### TASK ITEM
According to the forum thread on replacing non-breaking spaces in a DOM text node, what is the code of the character that the text node will have in place of the literal string "&nbsp;"?

### EXCERPTED PASSAGE
·····
Search code examples
javascriptregexhtml-entities

Replacing   from javascript dom text node


I am processing xhtml using javascript. I am getting the text content for a div node by concatenating the nodeValue of all child nodes where nodeType == Node.TEXT_NODE.

The resulting string sometimes contains a non-breaking space entity. How do I replace this with a regular space character?

My div looks like this...

<div><b>Expires On</b> Sep 30, 2009 06:30&nbsp;AM</div>

The following suggestions found on the web did not work:

var cleanText = text.replace(/^\xa0*([^\xa0]*)\xa0*$/g,"");


var cleanText = replaceHtmlEntities(text);

var replaceHtmlEntites = (function() {
  var translate_re = /&(nbsp|amp|quot|lt|gt);/g;
  var translate = {
    "nbsp": " ",
    "amp" : "&",
    "quot": "\"",
    "lt"  : "<",
    "gt"  : ">"
  };
  return function(s) {
    return ( s.replace(translate_re, function(match, entity) {
      return translate[entity];
    }) );
  }
})();

Any suggestions?


Solution

  • This is much easier than you're making it. The text node will not have the literal string "&nbsp;" in it, it'll have have the corresponding character with code 160.

    function replaceNbsps(str) {
      var re = new RegExp(String.fromCharCode(160), "g");
      return str.replace(re, " ");
    }
    
    textNode.nodeValue = replaceNbsps(textNode.nodeValue);
    

    UPDATE

    Even easier:

    textNode.nodeValue = textNode.nodeValue.replace(/\u00a0/g, " ");
·····
### EXTRACTED INFORMATION
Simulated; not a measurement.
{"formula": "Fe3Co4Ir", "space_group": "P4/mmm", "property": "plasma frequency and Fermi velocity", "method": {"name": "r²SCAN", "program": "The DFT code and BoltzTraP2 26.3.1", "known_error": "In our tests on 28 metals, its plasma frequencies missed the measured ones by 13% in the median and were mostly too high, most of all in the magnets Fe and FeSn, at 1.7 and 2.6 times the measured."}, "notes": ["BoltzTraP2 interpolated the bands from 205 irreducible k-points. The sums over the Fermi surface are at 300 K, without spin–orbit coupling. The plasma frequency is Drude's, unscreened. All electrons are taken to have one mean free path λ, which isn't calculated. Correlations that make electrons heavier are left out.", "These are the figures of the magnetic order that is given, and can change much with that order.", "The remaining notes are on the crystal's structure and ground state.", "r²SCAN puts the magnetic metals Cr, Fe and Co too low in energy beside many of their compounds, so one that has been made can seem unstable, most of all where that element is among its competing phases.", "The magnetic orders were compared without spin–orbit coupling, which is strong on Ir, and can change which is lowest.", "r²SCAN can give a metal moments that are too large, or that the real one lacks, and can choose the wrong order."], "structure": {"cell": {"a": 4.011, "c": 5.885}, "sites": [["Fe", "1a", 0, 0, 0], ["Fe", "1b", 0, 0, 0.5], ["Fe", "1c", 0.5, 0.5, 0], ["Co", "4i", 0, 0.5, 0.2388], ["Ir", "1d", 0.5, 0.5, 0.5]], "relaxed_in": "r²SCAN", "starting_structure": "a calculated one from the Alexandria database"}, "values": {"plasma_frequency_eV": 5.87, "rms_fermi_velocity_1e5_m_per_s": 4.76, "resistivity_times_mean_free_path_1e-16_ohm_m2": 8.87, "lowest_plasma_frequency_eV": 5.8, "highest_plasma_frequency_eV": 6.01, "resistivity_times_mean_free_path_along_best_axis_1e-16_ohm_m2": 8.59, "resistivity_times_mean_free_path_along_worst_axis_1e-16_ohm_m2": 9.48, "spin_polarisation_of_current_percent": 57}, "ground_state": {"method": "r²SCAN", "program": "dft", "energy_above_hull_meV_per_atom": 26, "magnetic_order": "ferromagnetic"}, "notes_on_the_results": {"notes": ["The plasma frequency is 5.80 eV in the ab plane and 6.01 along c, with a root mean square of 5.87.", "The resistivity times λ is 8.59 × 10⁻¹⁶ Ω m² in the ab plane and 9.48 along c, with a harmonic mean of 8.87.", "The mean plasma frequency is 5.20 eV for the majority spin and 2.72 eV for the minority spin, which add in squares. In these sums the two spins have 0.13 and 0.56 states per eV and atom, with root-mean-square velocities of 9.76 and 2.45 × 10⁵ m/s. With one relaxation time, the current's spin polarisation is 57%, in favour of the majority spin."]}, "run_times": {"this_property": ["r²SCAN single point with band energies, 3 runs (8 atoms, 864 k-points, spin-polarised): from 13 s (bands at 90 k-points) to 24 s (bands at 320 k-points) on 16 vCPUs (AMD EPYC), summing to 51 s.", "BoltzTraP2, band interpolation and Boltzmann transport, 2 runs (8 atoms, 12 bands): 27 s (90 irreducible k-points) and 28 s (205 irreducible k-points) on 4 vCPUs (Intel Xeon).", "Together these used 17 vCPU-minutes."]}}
·····
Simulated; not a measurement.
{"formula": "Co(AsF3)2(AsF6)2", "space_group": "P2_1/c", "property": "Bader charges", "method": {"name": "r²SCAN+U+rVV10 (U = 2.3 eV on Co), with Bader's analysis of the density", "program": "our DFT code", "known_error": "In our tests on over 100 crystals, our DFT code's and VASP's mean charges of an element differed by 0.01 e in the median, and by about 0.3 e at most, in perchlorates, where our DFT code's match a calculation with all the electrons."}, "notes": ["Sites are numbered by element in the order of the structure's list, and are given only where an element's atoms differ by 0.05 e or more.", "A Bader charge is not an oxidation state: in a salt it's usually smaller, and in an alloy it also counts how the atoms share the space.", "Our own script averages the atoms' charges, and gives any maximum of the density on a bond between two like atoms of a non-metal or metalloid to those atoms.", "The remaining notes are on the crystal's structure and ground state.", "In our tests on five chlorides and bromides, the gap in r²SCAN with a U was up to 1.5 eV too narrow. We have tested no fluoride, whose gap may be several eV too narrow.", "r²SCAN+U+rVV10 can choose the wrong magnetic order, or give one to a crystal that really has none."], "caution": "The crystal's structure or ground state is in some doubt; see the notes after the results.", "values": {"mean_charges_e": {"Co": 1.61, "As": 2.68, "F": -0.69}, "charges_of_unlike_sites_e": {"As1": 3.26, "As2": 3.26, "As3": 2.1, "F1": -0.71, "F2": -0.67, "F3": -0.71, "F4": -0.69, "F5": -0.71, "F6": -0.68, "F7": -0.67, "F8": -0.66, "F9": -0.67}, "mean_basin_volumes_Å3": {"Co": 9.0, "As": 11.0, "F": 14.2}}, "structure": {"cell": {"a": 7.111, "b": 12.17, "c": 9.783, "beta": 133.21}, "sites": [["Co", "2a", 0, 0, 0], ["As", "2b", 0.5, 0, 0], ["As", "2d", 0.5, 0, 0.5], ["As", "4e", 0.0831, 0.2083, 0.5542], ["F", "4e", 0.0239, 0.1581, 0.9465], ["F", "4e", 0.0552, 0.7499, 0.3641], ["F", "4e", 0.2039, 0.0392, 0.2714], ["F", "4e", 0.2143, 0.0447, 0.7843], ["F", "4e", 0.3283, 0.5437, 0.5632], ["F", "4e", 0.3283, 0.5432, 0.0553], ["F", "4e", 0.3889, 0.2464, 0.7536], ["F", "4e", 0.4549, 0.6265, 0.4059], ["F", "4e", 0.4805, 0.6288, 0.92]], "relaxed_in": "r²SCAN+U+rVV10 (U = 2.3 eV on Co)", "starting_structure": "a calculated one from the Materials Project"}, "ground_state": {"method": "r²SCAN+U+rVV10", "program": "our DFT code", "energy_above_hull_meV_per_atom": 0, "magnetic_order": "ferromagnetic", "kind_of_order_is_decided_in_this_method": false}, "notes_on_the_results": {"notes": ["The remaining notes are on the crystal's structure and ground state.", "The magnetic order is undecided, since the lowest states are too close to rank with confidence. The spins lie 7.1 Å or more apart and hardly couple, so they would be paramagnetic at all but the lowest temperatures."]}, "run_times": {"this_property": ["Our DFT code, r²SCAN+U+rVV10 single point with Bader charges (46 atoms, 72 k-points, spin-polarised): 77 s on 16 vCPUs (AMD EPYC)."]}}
·····
### PROBLEM SOLUTION
The text node will have the character with code 160.